Don’t you just love logging on to Netflix and seeing suggested movies that you know you’d actually enjoy? Or, how about those spot-on recommendations when you visit Amazon? We love the personalization too, which is why we work to ensure that experience at Trulia.
The Trulia personalization team processes an ever-increasing body of user interactions to create instant, on-the-fly customizable views of our pages, so users always see the most relevant content to them. We started this effort last year by processing users’ daily interactions, and creating a personalized profile for each user with the aggregate metrics we thought were appropriate or feasible at the time. At the end of each day, we’d calculate the aggregate of what we learned about a user over the course of the day and merge it with the information we already had stored for them.

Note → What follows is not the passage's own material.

been missed. Unmeasured cells that seem to be only the host with a little of the guest weren't counted.", "Only the nearest neighbours are listed, so longer bonds may be left out."], "on HSE06": ["Our DFT code then relaxed the perfect cell and seven of the defect's structures in HSE06, on the same lattice. The perfect cell's atoms moved by up to 0.01 Å, which gained 0.02 eV, and the defect's structures were given the same moves beforehand. The valence-band top is the perfect cell's highest level, moved by HSE06's step from its k-point to the true top. The gap of 3.74 eV is HSE06's by our DFT code on r²SCAN's structure, plus the 0.03 eV by which relaxing widened it at the cell's k-point.", "The study in r²SCAN has these doubts. At a charge of +1, but for the move of the valence-band top to HSE06's, holes are bound hardly more deeply than in the perfect crystal, if at all, and may lie on the host. So that charge isn't counted. Whether a charge more positive than 0 is stable isn't known, since that turns on an energy that this method can't give. The hybrid started only from its structures, so a level beside a charge of +1 isn't settled here either.", "At each structure's end our DFT code searched for a lower electronic state, with the net spin free. The atoms were held in that search, so it can miss a state that is lower only once they have moved. At a charge of +2 the state that counts is that search's, with opposed moments and no net spin, and lies 0.43 eV below the state with no net spin from which the search began, which is part of its gain on relaxing.", "With r²SCAN, VASP also relaxed the states that are stable or nearly so in a larger supercell, of 144 atoms whose images lie 12.4 Å apart, and corrected them likewise. That changed their energies by +0.01 eV at +1, −0.04 eV at 0, +0.02 eV at −1 and +0.06 eV at −2. One more state was run in that cell, but at a charge of +1 in a form that isn't r²SCAN's stable one, a carrier that was held in the first cell didn't stay localised there, so its energy is less sure. HSE06 wasn't run in that cell, and its energies at those charges are given the same changes. Any other charge takes the change of the nearest one that was repeated.", "As the Fermi level rises through the gap, the defect's charge seems to go from +1 to 0, then −2. (+1/0) isn't settled, and came out 0.17 eV above the valence-band top and 3.57 eV below the conduction-band bottom. (0/−2) lies 3.59 eV above the valence-band top and 0.15 eV below the conduction-band bottom. It takes more than one electron at once (negative U), and there the charge −1 lies 0.32 eV higher.", "Counting from the valence-band top, the study from r²SCAN's energies, in HSE06's gap of 3.71 eV on r²SCAN's structure, has (+1/0) at 0.28 eV; (0/−2) at 3.61 eV. Not all of that study's levels are settled.", "At a charge of 0, it has 4 N at 2.15 to 2.24 Å, where Al had 4 N at 1.91 to 2.07 Å. At a charge of +1, with one unpaired electron and 67% of the atoms' spin on one N, it has 4 N at 2.13 to 2.21 Å, where Al had 4 N at 1.91 to 2.07 Å, and one Al atom has moved 0.9 Å away from the defect's site. At a charge of −2, it has 3 N at 2.26 to 2.56 Å, where Al had 4 N at 1.91 to 2.07 Å (of which 1 N is now 2.99 Å away), and one N atom has moved 1.0 Å away from the defect's site.", "The defect's own relaxation in HSE06 gained 0.49 eV at +2, 0.02 eV at +1, 0.01 eV at 0, 0.01 eV at −1 and 0.01 eV at −2.", "The following capture's numbers are only for information, and aren't settled, since one of its two states isn't counted as stable. At a charge of −2 the defect can capture a hole from the valence-band top, which frees 3.27 eV. The atoms then move, by 2.0 amu^½ Å in mass-weighted distance, and give 0.72 eV to phonons, so the emission peaks at 2.56 eV. Of that relaxation, 0.17 eV is the correction for the cell's size, mostly for the ions' polarisation beyond it. The motion and its forces are only those within the cell. By the forces that set off that motion, the phonons' mean energy is 56 meV, and so the Huang–Rhys factor is 13. That makes the band 0.47 eV wide at half its height in the cold, and 0.53 eV at 300 K. The two states' parabolas cross 2.3 eV up, which is the classical barrier to capture without light. Any error in HSE06's gap passes into these energies. This capture is at the level (−1/−2), 3.27 eV above the valence-band top and 0.47 eV below the conduction-band bottom. That isn't among the levels above, since the state at a charge of −1 misses being stable by 0.32 eV where it comes nearest. In that state, with one unpaired electron and 56% of the atoms' spin on one In and two N, it has 3 N at 2.18 to 2.35 Å, where Al had 4 N at 1.91 to 2.07 Å (of which 1 N is now 2.80 Å away), and one N atom has moved 0.8 Å away from the defect's site.", "That near the conduction-band bottom, and at so high a charge, (0/−2) may not lie in the gap at all, given the error of the correction for the cell's size. The search stops at a charge of −3, though the defect may have room for more electrons. So a level may be missing where the Fermi level is high. Runs beyond it were made, but some didn't settle or rearranged the whole cell.", "The levels on the other sites are only for information, and are from r²SCAN's energies in the first supercell, counted from HSE06's valence-band top. On Al3 it costs 0.16 eV more in mid-gap, and has no level in the gap, though that isn't settled. On Al2 it costs 0.52 eV more in mid-gap, and has (+1/0) at 0.17 eV. On Al3 the levels aren't settled, since the search for a trapped hole found only one that is spread over many atoms, whose depth this method can't give. So a lower state on another site may have been missed.", "These further numbers aren't settled. A state at a charge of −3 isn't counted, since in the hybrid even the atoms far from the defect moved a long way. If it is counted, then by HSE06's own states, at +2, +1, 0, −1, −2 and −3, (0/−3) lies 0.21 eV below the conduction-band bottom.", "HSE06 often makes so wide a gap too narrow, by a few tenths of an eV or, in the widest, by over 2 eV, so levels may lie further from one edge or both than is given, and one just inside the true gap may be missed.", "Only the nearest neighbours are listed, so longer bonds may be left out."], "on DD-RSH-CAM": ["Our DFT code then relaxed the perfect cell and seven of the defect's structures in DD-RSH-CAM, on the same lattice. The perfect cell's atoms moved by up to 0.01 Å, which gained 0.03 eV, and the defect's structures were given the same moves beforehand. The valence-band top is the perfect cell's highest level, moved by DD-RSH-CAM's step from its k-point to the true top. The gap of 4.27 eV is DD-RSH-CAM's by our DFT code on r²SCAN's structure, plus the 0.05 eV by which relaxing widened it at the cell's k-point. DD-RSH-CAM's share of exact exchange falls from 100% at short range to 20% at long range, which is the inverse of the crystal's electronic permittivity, and is half way between at 0.3 Å.", "At each structure's end our DFT code searched for a lower electronic state, with the net spin free. The atoms were held in that search, so it can miss a state that is lower only once they have moved. At a charge of +2 the state that counts is that search's, with opposed moments and no net spin, and lies 0.65 eV below the state with no net spin from which the search began, which is part of its gain on relaxing.", "With r²SCAN, VASP also relaxed the states that are stable or nearly so in a larger supercell, of 144 atoms whose images lie 12.4 Å apart, and corrected them likewise. That changed their energies by +0.01 eV at +1, −0.04 eV at 0, +0.02 eV at −1 and +0.06 eV at −2. One more state was run in that cell, but at a charge of +1 in a form that isn't r²SCAN's stable one, a carrier that was held in the first cell didn't stay localised there, so its energy is less sure. DD-RSH-CAM wasn't run in that cell, and its energies at those charges are given the same changes. Any other charge takes the change of the nearest one that was repeated.", "Its levels in DD-RSH-CAM aren't settled, since not every run finished soundly.", "Counting from the valence-band top, the study from r²SCAN's energies, in HSE06's gap of 3.7 eV, has (+1/0) at 0.28 eV; (0/−2) at 3.61 eV. That puts (+1/0) 3.43 eV and (0/−2) 0.10 eV below HSE06's conduction-band bottom. Not all of that study's levels are settled.", "These further numbers aren't settled. A state at a charge of −3 isn't counted, since in the hybrid even the atoms far from the defect moved a long way. If it is counted, then by DD-RSH-CAM's own states, at +2, +1, 0, −1, −2 and −3, (+2/+1) lies 0.08 eV above the valence-band top, (+1/0) lies 0.82 eV above the valence-band top and (0/−3) lies 0.39 eV below the conduction-band bottom."]}, "run_times": ["HSE06 single point, with a search for lower states, in our DFT code, 2 runs (72 atoms): 175 to 673 s each on 8 vCPUs (AMD EPYC, Intel Xeon).", "HSE06 relaxation, with a search for lower states, in our DFT code, 8 runs (72 atoms): 117 to 2,312 s each on 8 vCPUs (AMD EPYC, Intel Xeon).", "HSE06 band edges of the host in our DFT code (8 atoms): 15 s on 16 vCPUs (AMD EPYC).", "DD-RSH-CAM single point, with a search for lower states, in our DFT code (72 atoms): 261 s on 8 vCPUs (AMD EPYC).", "DD-RSH-CAM relaxation, with a search for lower states, in our DFT code, 8 runs (72 atoms): 179 to 2,741 s each on 8 vCPUs (AMD EPYC, Intel Xeon).", "DD-RSH-CAM band edges of the host in our DFT code (8 atoms): 25 s on 16 vCPUs (AMD EPYC).", "HSE06 single point of a reference in our DFT code, 2 runs (1 atoms): 12 to 24 s each on 8 vCPUs (AMD EPYC).", "r²SCAN single point, with a search for lower states, in our DFT code, 4 runs (72 atoms): 29 to 188 s each on 8 vCPUs (AMD EPYC, Intel Xeon).", "r²SCAN single point of a reference in our DFT code, 2 runs (1 atoms): 3 to 5 s each on 8 vCPUs (AMD EPYC).", "G₀W₀ of the host in our DFT code (8 atoms): 34 s on 16 vCPUs (Intel Xeon).", "G₀W₀ of a doped supercell in our DFT code, 2 runs (72 atoms): 63 to 113 s each on 16 vCPUs (Intel Xeon)."]}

The problem with this approach became obvious once we realized it wasn’t possible to add new metrics to existing profiles because we weren’t storing detailed information about the interactions. This meant we were missing out on information and opportunity. For example, there was no way to find out if or when someone had opened an email from us, since we never saved any detailed information about that particular interaction in our stored aggregate.
Lambda Architecture to the Rescue
To create a truly personalized experience, we needed to change course and try a new methodology to capture and organize data. We needed a solution that would enable us to recalculate full user profiles by applying the latest and greatest of our code to the full body of events we had accumulated over time. We needed it to complete as fast as possible, while at the same time allowing us to query the latest profiles we had available, and get information back that was updated as close to real time as possible. Enter, the Lambda Architecture.

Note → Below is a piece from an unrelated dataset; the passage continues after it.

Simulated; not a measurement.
{"formula": "RaTe2", "space_group": "I4/mcm", "property": "Bader charges", "method": {"name": "r²SCAN+rVV10, with Bader's analysis of the density", "program": "our DFT code", "known_error": "In our tests on over 100 crystals, our DFT code's and VASP's mean charges of an element differed by 0.01 e in the median, and by about 0.3 e at most, in perchlorates, where our DFT code's match a calculation with all the electrons."}, "notes": ["A Bader charge is not an oxidation state: in a salt it's usually smaller, and in an alloy it also counts how the atoms share the space.", "Our own script averages the atoms' charges, and gives any maximum of the density on a bond between two like atoms of a non-metal or metalloid to those atoms.", "The values leave out spin–orbit coupling.", "The remaining notes are on the crystal's structure and ground state.", "Nearly all the compounds of Ra from which the hull is built are copies of like elements' compounds, so a missing competing phase is likelier than usual.", "Without spin–orbit coupling, a narrow gap in r²SCAN+rVV10 of a compound of Sb, Te, Hg or Tl can be too wide as well as too narrow."], "structure": {"cell": {"a": 7.326, "c": 9.236}, "sites": [["Ra", "4a", 0, 0, 0.25], ["Te", "8h", 0.1346, 0.6346, 0]], "relaxed_in": "r²SCAN+rVV10", "starting_structure": "a guess, made by putting other elements into another crystal's structure, with its cell estimated from like compounds, by learned potentials and a fit to DFT's volumes"}, "values": {"mean_charges_e": {"Ra": 1.44, "Te": -0.72}, "mean_basin_volumes_Å3": {"Ra": 33.1, "Te": 45.4}}, "ground_state": {"method": "r²SCAN+rVV10", "program": "our DFT code", "energy_above_hull_meV_per_atom": 9, "magnetic_order": "none"}, "run_times": {"this_property": ["Our DFT code, r²SCAN+rVV10 single point with Bader charges (6 atoms, 144 k-points): 27 s on 4 vCPUs (Intel Xeon)."]}}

Trulia’s Lambda Architecture
As we were preparing to implement the Lambda methodology, we started by saving every user interaction individually on HDFS, partitioned by hour and day, and once we started saving our immutable master dataset, we were ready to build our implementation of the Lambda Architecture.
After implementing our immutable master dataset, we began calculating each user profile at the end of every day by applying the latest version of our code to every interaction we accumulated up to the previous day. This became what is now our Batch layer, and it’s implemented in Scalding and Scala and running on Hadoop over YARN, with the calculated results stored on Hbase. While this calculation is in progress (it currently takes about six to seven hours to complete), our Speed layer picks up the slack by starting the exact same computation, but in real-time and only on the user events that have started coming in after midnight of that day. Our Speed layer is a Storm topology using Kafka as the streaming delivery mechanism for the inbound events. Once the Batch layer is done, we have what we call a new Epoch available, which is basically a fresh, complete set of user profiles calculated from our entire body of user events. We then start serving every request for a user profile by merging the information we have for that user in the newly created Epoch’s Batch and Speed layers. The result is an almost up to the second accurate depiction of the user interactions with Trulia.
Applying Lambda Architecture at Trulia allows us to continuously add new features or fine-tune the ones we already have and apply them retrogressively to our full dataset. This means the more consumers interact with our site, the more we learn, and the more logic and code we can add to our master dataset to ensure more accurate personalization.